Since the past year (2020), after all of the changes and adaptations that we have had to make, I have personally heard a lot of people speak about how they wish that they were in a profession with more purpose. Or how they would like to create change and not feel so tapped out doing what they are doing, which is usually exactly what they don't want to do.
I see you. I know how hard it is to want to leave something but be so afraid of what that will actually look like and seeing how significantly things fail because people jump too quickly.
Throughout my career, I was incredibly lucky to know how to recognize "How Long I've Been Leaving" and to act on it. It never happened the exact day I wanted it to but I was always strategic about planning and continuing to lean into the fear of the unknown. I also had a good amount of help along the way.
Here's an idea:
I want you to sit down and think of everything you have accomplished. That’s your past.
Then I want you to think about everything you want more and less of. There's your present.
Then I want you to look forward into your own future (future-think) and talk to yourself five years from now.
Ask them if they're happy. Tell me what fulfillment looks like to you five years from now, within reason.
Because Lord knows I am not going to stop buying scratch tickets and Powerball tickets but there is a good chance that even if I win, I will show up at work the next day.
Why? Because I LOVE what I do now. I am exactly in the right spot that I didn't even know I was going to be in. I quit wondering what I will put on my resume next. I quit questioning how resourceful and skilled I am at doing what I am doing. I quit putting limits on myself. I built a practice and now I'm here to coach you into building your own empire that you wouldn't leave even if you won the lottery.

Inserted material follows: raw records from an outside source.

Output of a DFT surrogate for real and hypothetical materials (not simulated directly).

| Compound | Symmetry | Case | Functional | Ionization energy [eV] |
|---|---|---|---|---|
| CdMg6O7 | R-3m, #166 | (0001)-oriented surface | ML-r²SCAN+U | 4.76 |
| strontium carbonate (SrCO3) | R3m, #160 | (01-15)-oriented surface | ML-DFT-r2SCAN | 5.49 |
| NaBaAlS3 | Pnma | (210) surface | ML-DFT-r2SCAN | 5.14 |
| PtLa2O5 | C2/m, #12 | (310)-oriented surface | ML-DFT-r2SCAN | 4.62 |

Learned estimates of DFT results for real and hypothetical materials (not first-principles results)

We ran ML-r²SCAN on Zn32PoO16S15 (space group I-4) and found that its mean electron mass is 0.21 electron masses.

{"formula": "InSiP3", "sg": "Pnma, no. 62", "case": "N replacing P, in the growth that favours it most", "xc": "ML-r2SCAN with HSE06 band edges", "remark": "further charges may be stable", "formation energy with Fermi level in mid gap [eV]": 1.9}
{"formula": "amorphous Zr72Nb16Ta7Ni5", "xc": "ML-r2SCAN meta-GGA", "remark": "a learned potential made the glass", "density [g/cm³]": 7.4}
{"formula": "C7H15N3O6", "sg": "P1", "case": "N migration by the interstitial mechanism, charge: 2, path: the easiest", "xc": "ML-r2SCAN+rVV10 on a learned potential's paths", "migration barrier [eV]": 0.7}
{"formula": "Ta-terminated ε-TaN-structured TaN(0001) with an Al3Sc(111) overlayer", "xc": "ML-r2SCAN+rVV10", "remark": "this method failed a lab check", "work of separation [J/m²]": 4.5}
{"formula": "In4PdGa", "sg": "F-43m", "case": "(111) surface", "xc": "ML-BEEF-vdW, on RPBE's structures", "adsorption energy of CO by BEEF-vdW [eV]": -0.3}
{"formula": "WYN2", "sg": "Pnma, no. 62", "xc": "ML-r2SCAN, quasi-harmonic to first order", "mean linear thermal expansion at 300 K by r2SCAN [10⁻⁶/K]": 6}
{"formula": "MgAg2GeS4", "sg": "I-4, no. 82", "xc": "ML-r2SCAN meta-GGA", "mean lattice thermal conductivity with one isotope of each element at 300 K by the Boltzmann equation in r2SCAN [W/(m K)]": 0.6}
{"formula": "Mg2ZrZn6", "sg": "P6/mmm", "xc": "ML-r2SCAN meta-GGA", "plasma frequency [eV]": 5.2}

# ML estimates (not simulated directly)

When Cmcm CsCuO(110) on F-43m ScNiSb(110) is calculated with ML-r²SCAN+rVV10 with HSE06 band edges, the valence band offset (CsCuO relative to ScNiSb) is -1.07 eV.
Estimates, from a fitted model

# ML-estimated band gap [electron-volts]; ML-estimated melting temperature [K]; ML-estimated ε_0
FeSrSe3O8, 2.65, 980, 11
In0.75Al0.25CrO3 (space group Pnma), 2.82, 2100, 23
KY0.75In0.25Te2O6, 3.80, 1200, 11
CoVNbO5.85N0.1, 1.83, 1400, 17
Mg3Sb1.63Bi0.37, 0.43, 1200, 28
Au0.7N0.3, 1.19, 910, 10
SrAl1.92Fe0.08B2O7, 4.78, 1800, 5.7
RbSmCO4, 5.85, 1500, 11
Rb2Sn3(BiS5)2, 1.73, 970, 23
SrMg2GaN3, 2.66, 1600, 14
Bi14O20(SeO4), 3.07, 1100, 35
Sr1.94Ba0.06ScSbO6, 3.76, 2400, 19
Hg0.57Cd0.43Te, 0.37, 1000, 16
IF3, 3.13, 350, 5.3
CdGa4Sb4Se, 0.80, 1000, 15
Tl6SeBr4, 1.94, 690, 28
CaIr0.95Re0.05O3, 0.35, 1700, 16
CaI3Rb, 4.98, 850, 7.1
Mg2Fe2SiGeP6, 0.76, 1300, 20
LiHo0.75Sm0.25Se2, 2.60, 1700, 16
Hg2.97Cd0.03S2Cl2, 2.74, 710, 15
RbPbI2.58Br0.42, 2.02, 720, 18
La2SSe2 (space group No. 63), 2.21, 1900, 18
CsSnI2Cl, 1.55, 720, 26
Rb2NaBr3, 6.74, 860, 5.5
Ca1.6Ba2.4PdO6, 2.09, 2000, 15
Ba2As3HO9, 4.79, 1100, 9
Si0.15Ge2.85N4, 3.38, 1700, 10
LiHgAsO4, 3.40, 1000, 10
Zr0.82Ti0.18S3, 1.68, 1400, 11
K2SrGeS4, 3.76, 1300, 9
EuIn2Sb0.7As1.3, 0.04, 1200, 19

We need to quit staying in jobs that we don't love, that don't fulfill us, that drain us from doing and being who we want to be.
If you can future-think far enough to know that at some point you will not have time left, what would you regret the most? Would you be happy you stayed doing the same thing?
Change is hard. It takes so much effort and so much support from YOURSELF to really make positive and sustainable change.
But settling isn't going to make it any easier.